It’s clear that life is full of disappointments. Perhaps the most painful being those that rely on relationships to produce a desired result. We cant very well stay angry or hurt with our laptop or coffee maker if they fail to deliver what we expect. Although – I have screamed explanetives at my laptop a time or two. However, the emotions are fleeting once realizing my exertions are being wasted on an inanimate object. But people – oh yes – people. Who can illustrate the depths of their failings – the offenses they carelessly impose on us. . .or seemingly so. Is it possible to separate the individual from their actions and see something bigger – or maybe not so big? And more, can we remove all the layers of garbage we bring to the equation – the shit colored lenses we sometimes view the world through, in an effort to gain objectivity? What is objectivity anyway? What is real? I think – therefore it is. Is it?
How do I get outside of my own warped perceptions, above the clouds where the sun shines bright, to see the beautiful and complex truth of my circumstances? Nothing is ever straight forward, as much as I’d like it to be. There is a lesson in everything – some simple wisdom to be gained, perhaps. At the very least, a fail leading to disappointment or consequence should hardwire a caution that hopefully equips us in avoiding the next plunder. Right? But our steps are ordered – can we be okay with the sovereignty of our existence – accepting struggles as lessons that refine? I’d be lying if I said I have this figured out and I’m okay with all this.

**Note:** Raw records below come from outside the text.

Within r²SCAN+U, Na$_2$CoCl$_6$ (P2$_1$/c) is found to have a 3d-projected electron count per Co site in the occupied bands of 7.2, a Co 3d-band center vs. VBM (occupied states) of -3.41 eV, a 3p-projected electron count per Cl site in the occupied bands of 5.5 and a Cl 3p-band center vs. VBM (occupied states) of -1.50 eV.

HfCoRh$_2$ (P4/mmm) was studied in r²SCAN, where its 5d-projected electron count per Hf site in the occupied bands equals 3.0, its occupied Hf 5d band center relative to the Fermi level equals -3.03 eV, its 3d-projected electron count per Co site in the occupied bands equals 7.5, its occupied Co 3d band center relative to the Fermi level equals -2.64 eV, its 4d-projected electron count per Rh site in the occupied bands equals 8.4 and its occupied Rh 4d band center relative to the Fermi level equals -2.67 eV.

Within r²SCAN, Ba4Sn2F (I4/mmm) is found to have a 2p-projected electron count per F site in the occupied bands of 5.7 and an occupied F 2p band center relative to the Fermi level of -7.19 eV.

Within r²SCAN, MnAgZn$_2$ (Fm$\bar{3}$m) is found to have a 3d-projected electron count per Mn site in the occupied bands of 5.7, an occupied Mn 3d band center relative to the Fermi level of -3.35 eV, a 4d-projected electron count per Ag site in the occupied bands of 9.8, an occupied Ag 4d band center relative to the Fermi level of -5.54 eV, a 3d-projected electron count per Zn site in the occupied bands of 10 and an occupied Zn 3d band center relative to the Fermi level of -7.79 eV.

HfNiRhIn (F-43m) was studied in r²SCAN, where its 5s-projected electron count per In site in the occupied bands equals 1.1, its occupied In 5s band center relative to the Fermi level equals -6.90 eV, its 5p-projected electron count per In site in the occupied bands equals 2.5 and its occupied In 5p band center relative to the Fermi level equals -3.46 eV.

Within r²SCAN+rVV10, hexagonal Rb3Sb (P63/mmc) is found to have a 4p-projected electron count per Rb site in the occupied bands of 6.0, a Rb 4p-band center vs. VBM (occupied states) of -12.27 eV, a 5s-projected electron count per Sb site in the occupied bands of 1.8, a Sb 5s-band center vs. VBM (occupied states) of -7.24 eV, a 5p-projected electron count per Sb site in the occupied bands of 4.7 and a Sb 5p-band center vs. VBM (occupied states) of -0.37 eV.

Within r²SCAN, HfTi$_2$NiPd$_3$As$_4$ (Pm) is found to have a 5d-projected electron count per Hf site in the occupied bands of 3.2, an occupied Hf 5d band center relative to the Fermi level of -3.31 eV, a 3d-projected electron count per Ti site in the occupied bands of 2.9, an occupied Ti 3d band center relative to the Fermi level of -2.24 eV, a 3d-projected electron count per Ni site in the occupied bands of 8.9 and an occupied Ni 3d band center relative to the Fermi level of -2.09 eV.

La$_2$NiPt$_3$Sb$_4$ (P$\bar{4}$m2) was studied in r²SCAN, where its 5d-projected electron count per Pt site in the occupied bands equals 9.1, its occupied Pt 5d band center relative to the Fermi level equals -3.96 eV, its 5s-projected electron count per Sb site in the occupied bands equals 1.6, its occupied Sb 5s band center relative to the Fermi level equals -10.14 eV, its 5p-projected electron count per Sb site in the occupied bands equals 3.4 and its occupied Sb 5p band center relative to the Fermi level equals -4.09 eV.

Within r²SCAN, LaIrIn$_2$ (Cmcm) is found to have a 5d-projected electron count per La site in the occupied bands of 2.1, an occupied La 5d band center relative to the Fermi level of -2.88 eV, a 4f-projected electron count per La site in the occupied bands of 0.2, an occupied La 4f band center relative to the Fermi level of -1.83 eV, a 5d-projected electron count per Ir site in the occupied bands of 8.1 and an occupied Ir 5d band center relative to the Fermi level of -2.54 eV.

ordered Ba$_{0.5}$Ca$_{0.5}$Ag$_5$ (Pmmm) was studied in r²SCAN, where its 5p-projected electron count per Ba site in the occupied bands equals 6.0, its occupied Ba 5p band center relative to the Fermi level equals -14.15 eV, its 4d-projected electron count per Ag site in the occupied bands equals 9.9 and its occupied Ag 4d band center relative to the Fermi level equals -4.91 eV.

Within r²SCAN, Ca$_6$As$_3$O$_2$ (I4/mmm) is found to have a 4s-projected electron count per As site in the occupied bands of 1.8, an occupied As 4s band center relative to the Fermi level of -9.11 eV, a 4p-projected electron count per As site in the occupied bands of 4.8, an occupied As 4p band center relative to the Fermi level of -0.87 eV, a 2p-projected electron count per O site in the occupied bands of 5.4 and an occupied O 2p band center relative to the Fermi level of -2.77 eV.

Within r²SCAN+U, Ni3Mn2Cr(PO4)6 (P1) is found to have a 3p-projected electron count per P site in the occupied bands of 1.0, an occupied P 3p band center relative to the Fermi level of -5.45 eV, a 2p-projected electron count per O site in the occupied bands of 5.0 and an occupied O 2p band center relative to the Fermi level of -3.39 eV.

I don’t want to hope in people – for it is clear that every individual I’ve come close to disappoints me…in one way or another. Do I crucify them for it? No – of course not. I most assuredly piss them of from time to time as well. Maybe more than I am willing to admit. What can I reasonably expect from my personal relationships then? Respect at a most basic level. But even the gas station attendant respects me to some degree – and frankly, that’s not enough. It’s clear we are all looking for intimacy, loyalty, love. These are precious commodities – especially in a world that thrives on instancy. Because there is no immediate intimacy, loyalty is earned, love is developed.
If it’s true that God can satisfy these needs in us alone, then please, somebody show me the way. I’m tired of the religious cliches. I want something real, permanent. Please. But just don’t let me be governed by expectations that cannot be fulfilled by man anymore. It’s time to come up higher. What am I learning here? It’s fire…and it burns.